# Exercise brief
According to the lecture description, how many Amsterdam-based promoters were interviewed for the research behind the lecture?

Segment Start: Text excerpt

Music genres articulate relationships to social groups. As these genres travel, disperse and change form, the social formations of the collective music worlds they develop change. This lecture investigates genre trajectories by highlighting the work of Amsterdam-based nightclub promoters in the cultural production of club nights through genre-based orientations, conventions and ideals. The first part explores how promoters attune their curatorial practices to urban processes through genre-based commercial and cultural imperatives. The spatial vocabulary through which they understand their practices produces localised understandings of global music genres tied to the specific affective atmopsheres of neighbourhoods and dancefloors and tied to specific conceptions of clubbing audiences. The second part delves deeper into the social formations around music genres through a case study of the whiteness of Dutch electronic dance music. It seeks to understand not only how the production and consumption of electronic dance music has ‘become’ white in the Dutch capital, but also how this whiteness is sustained, how whiteness produces localised Others by connecting place, genre, and race, and how whiteness limits economic and creative opportunities for promoters of colour. The lecture is based on qualitative interviews with 36 Amsterdam-based promoters, short-term ethnographies at nightclubs and industry events and archival research.

About the speaker

Timo Koren is Assistant Professor in Cultural Economy in the Department of Cultural Studies at the University of Amsterdam. Before joining this department in September 2023, he worked as a lecturer in the Department of Arts and Culture Studies at the Erasmus University Rotterdam. He holds a PhD in Geography from the University of Southampton (UK). Connecting cultural industries research to urban studies, his research focuses on the night-time economy, in particular cultural production, social inequalities, music genres, and regulation.

Segment End: Text excerpt
Segment Start: Available data

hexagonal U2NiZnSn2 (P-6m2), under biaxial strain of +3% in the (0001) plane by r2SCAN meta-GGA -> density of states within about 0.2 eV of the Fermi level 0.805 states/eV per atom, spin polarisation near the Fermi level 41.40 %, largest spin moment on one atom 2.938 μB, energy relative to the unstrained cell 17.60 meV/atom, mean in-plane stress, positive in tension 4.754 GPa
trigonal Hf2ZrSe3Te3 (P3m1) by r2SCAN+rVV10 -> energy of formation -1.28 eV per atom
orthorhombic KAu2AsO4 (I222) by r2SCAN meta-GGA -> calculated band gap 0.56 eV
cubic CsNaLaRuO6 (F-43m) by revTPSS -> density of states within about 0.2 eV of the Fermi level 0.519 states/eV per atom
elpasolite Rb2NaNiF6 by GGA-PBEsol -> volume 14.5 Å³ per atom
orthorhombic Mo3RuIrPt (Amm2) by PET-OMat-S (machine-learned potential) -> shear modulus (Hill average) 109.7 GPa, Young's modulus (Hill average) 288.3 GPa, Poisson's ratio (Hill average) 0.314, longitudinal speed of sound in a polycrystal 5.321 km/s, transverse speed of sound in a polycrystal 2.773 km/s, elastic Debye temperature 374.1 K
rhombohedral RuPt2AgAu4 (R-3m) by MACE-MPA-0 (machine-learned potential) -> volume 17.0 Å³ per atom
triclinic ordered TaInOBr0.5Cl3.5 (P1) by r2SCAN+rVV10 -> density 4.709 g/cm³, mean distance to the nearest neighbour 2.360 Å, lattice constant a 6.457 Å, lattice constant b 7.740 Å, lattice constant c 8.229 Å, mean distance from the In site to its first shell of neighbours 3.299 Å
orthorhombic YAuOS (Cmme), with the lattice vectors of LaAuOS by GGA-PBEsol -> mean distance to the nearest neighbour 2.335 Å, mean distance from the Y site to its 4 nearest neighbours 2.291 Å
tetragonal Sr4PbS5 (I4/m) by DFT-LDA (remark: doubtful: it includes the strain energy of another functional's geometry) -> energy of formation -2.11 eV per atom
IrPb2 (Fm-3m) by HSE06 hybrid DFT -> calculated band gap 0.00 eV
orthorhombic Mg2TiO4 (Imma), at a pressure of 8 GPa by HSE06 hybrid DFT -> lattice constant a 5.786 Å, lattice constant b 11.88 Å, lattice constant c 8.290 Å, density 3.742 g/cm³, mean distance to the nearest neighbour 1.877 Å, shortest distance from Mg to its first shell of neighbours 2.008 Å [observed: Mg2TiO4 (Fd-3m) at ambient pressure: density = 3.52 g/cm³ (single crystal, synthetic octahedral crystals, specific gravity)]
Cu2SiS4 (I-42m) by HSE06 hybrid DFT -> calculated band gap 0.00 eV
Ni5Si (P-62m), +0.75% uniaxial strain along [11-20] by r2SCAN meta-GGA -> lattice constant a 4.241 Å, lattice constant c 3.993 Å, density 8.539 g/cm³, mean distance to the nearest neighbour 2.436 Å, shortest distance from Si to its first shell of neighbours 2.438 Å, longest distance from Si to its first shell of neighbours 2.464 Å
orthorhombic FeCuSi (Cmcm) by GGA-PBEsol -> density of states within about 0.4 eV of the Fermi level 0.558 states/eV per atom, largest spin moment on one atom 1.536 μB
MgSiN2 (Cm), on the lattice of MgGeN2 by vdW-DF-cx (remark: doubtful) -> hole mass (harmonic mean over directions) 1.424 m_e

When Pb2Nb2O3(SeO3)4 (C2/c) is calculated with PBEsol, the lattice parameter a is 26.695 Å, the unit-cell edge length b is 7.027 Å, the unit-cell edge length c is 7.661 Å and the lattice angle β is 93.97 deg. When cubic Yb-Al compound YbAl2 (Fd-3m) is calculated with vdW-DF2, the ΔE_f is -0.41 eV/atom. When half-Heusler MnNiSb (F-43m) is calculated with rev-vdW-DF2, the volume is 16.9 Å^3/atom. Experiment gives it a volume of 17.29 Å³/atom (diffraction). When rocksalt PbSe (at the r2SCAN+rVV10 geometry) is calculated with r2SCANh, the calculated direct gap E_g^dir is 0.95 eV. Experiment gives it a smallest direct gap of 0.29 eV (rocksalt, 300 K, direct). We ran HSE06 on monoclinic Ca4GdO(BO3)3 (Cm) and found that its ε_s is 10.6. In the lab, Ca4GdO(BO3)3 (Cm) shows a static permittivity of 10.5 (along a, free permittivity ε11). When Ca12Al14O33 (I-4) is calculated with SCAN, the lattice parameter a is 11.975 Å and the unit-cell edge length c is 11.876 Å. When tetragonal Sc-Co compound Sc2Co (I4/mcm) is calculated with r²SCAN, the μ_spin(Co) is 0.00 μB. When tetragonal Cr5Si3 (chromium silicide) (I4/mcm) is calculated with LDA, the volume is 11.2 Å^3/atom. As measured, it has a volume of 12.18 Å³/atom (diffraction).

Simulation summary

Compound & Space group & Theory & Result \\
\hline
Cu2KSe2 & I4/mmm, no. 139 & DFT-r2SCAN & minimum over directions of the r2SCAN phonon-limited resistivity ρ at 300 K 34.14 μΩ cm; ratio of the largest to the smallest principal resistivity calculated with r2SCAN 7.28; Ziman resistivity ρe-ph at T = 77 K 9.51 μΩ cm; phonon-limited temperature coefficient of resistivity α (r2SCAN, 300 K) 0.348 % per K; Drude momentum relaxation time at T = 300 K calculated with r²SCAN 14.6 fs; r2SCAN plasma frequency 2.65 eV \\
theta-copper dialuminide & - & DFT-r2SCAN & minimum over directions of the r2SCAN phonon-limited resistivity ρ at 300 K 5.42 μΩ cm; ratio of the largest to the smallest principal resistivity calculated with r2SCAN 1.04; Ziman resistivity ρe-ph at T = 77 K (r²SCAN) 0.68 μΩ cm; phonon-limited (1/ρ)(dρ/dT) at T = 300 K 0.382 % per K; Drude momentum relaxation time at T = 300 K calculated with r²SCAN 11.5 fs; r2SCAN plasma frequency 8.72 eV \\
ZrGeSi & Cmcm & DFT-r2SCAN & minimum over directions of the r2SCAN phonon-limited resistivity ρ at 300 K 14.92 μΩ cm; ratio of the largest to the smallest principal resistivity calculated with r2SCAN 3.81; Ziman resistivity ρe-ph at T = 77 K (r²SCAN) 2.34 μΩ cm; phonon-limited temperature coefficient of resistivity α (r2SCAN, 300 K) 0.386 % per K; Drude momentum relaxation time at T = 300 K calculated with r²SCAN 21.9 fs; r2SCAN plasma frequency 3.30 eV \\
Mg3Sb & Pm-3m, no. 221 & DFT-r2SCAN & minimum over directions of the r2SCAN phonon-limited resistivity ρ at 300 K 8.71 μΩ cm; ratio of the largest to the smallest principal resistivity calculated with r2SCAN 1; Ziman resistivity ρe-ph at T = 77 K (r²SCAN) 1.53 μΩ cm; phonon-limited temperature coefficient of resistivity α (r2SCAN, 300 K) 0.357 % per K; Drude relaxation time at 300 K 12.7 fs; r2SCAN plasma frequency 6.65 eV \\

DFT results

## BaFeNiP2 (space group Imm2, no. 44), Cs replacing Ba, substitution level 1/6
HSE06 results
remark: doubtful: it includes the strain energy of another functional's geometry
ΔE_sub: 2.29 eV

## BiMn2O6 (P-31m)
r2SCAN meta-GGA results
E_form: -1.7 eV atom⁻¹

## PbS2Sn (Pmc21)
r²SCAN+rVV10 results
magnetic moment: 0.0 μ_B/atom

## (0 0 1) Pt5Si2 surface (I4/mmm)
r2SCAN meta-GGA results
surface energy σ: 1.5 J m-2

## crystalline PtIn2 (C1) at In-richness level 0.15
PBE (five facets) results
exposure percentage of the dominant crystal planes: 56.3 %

Segment End: Available data
Segment Start: Available data

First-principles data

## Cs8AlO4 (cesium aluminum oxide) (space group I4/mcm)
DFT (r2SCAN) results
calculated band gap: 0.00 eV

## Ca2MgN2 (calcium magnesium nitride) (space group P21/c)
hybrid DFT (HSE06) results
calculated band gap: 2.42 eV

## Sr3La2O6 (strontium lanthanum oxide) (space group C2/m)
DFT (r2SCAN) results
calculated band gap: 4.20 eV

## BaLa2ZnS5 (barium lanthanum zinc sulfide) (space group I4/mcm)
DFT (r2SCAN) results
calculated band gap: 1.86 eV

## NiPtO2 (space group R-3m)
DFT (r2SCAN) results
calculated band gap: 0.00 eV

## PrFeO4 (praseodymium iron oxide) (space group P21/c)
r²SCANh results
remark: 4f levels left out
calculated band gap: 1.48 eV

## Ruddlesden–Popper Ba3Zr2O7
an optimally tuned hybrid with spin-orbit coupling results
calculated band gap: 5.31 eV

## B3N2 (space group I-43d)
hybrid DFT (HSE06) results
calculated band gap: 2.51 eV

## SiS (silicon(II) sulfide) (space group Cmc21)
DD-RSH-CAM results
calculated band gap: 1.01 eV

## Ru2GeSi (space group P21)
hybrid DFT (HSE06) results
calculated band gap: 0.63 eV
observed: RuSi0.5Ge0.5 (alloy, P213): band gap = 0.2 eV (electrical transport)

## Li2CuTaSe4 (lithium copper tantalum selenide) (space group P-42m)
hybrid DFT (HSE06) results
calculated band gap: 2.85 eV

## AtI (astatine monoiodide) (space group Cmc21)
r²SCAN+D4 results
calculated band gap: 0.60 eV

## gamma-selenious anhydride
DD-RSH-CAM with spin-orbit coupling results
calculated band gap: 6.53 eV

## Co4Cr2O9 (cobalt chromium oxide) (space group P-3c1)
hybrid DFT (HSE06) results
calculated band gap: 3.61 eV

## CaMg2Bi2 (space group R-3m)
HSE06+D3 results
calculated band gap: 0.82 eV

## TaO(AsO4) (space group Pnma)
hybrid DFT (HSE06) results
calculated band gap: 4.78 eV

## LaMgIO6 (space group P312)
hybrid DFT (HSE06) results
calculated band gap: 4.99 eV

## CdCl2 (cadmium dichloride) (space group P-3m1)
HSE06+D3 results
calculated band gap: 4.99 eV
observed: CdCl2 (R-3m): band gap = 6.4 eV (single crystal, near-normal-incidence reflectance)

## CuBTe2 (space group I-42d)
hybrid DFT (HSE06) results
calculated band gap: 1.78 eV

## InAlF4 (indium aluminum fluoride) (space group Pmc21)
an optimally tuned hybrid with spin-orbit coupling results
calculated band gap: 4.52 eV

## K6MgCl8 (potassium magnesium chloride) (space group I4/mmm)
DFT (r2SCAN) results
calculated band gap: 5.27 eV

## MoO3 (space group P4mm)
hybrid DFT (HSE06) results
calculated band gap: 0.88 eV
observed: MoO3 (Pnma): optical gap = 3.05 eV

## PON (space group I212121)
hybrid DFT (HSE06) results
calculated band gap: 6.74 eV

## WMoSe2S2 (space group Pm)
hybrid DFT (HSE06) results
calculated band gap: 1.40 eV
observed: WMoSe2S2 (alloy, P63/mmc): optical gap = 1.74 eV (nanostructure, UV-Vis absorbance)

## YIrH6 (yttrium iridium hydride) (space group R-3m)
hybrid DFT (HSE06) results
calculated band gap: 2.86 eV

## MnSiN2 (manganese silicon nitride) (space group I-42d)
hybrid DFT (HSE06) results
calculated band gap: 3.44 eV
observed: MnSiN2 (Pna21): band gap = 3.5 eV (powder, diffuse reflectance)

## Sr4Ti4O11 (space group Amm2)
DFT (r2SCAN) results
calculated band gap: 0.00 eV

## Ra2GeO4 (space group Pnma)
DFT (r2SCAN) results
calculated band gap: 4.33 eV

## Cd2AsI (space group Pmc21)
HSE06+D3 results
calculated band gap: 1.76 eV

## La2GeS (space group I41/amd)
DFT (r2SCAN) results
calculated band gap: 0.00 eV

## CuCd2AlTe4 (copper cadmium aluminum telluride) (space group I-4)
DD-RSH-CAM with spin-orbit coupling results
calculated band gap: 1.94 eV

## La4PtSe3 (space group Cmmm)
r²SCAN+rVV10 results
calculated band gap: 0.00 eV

Segment End: Available data

# Result
36 Amsterdam-based promoters were interviewed.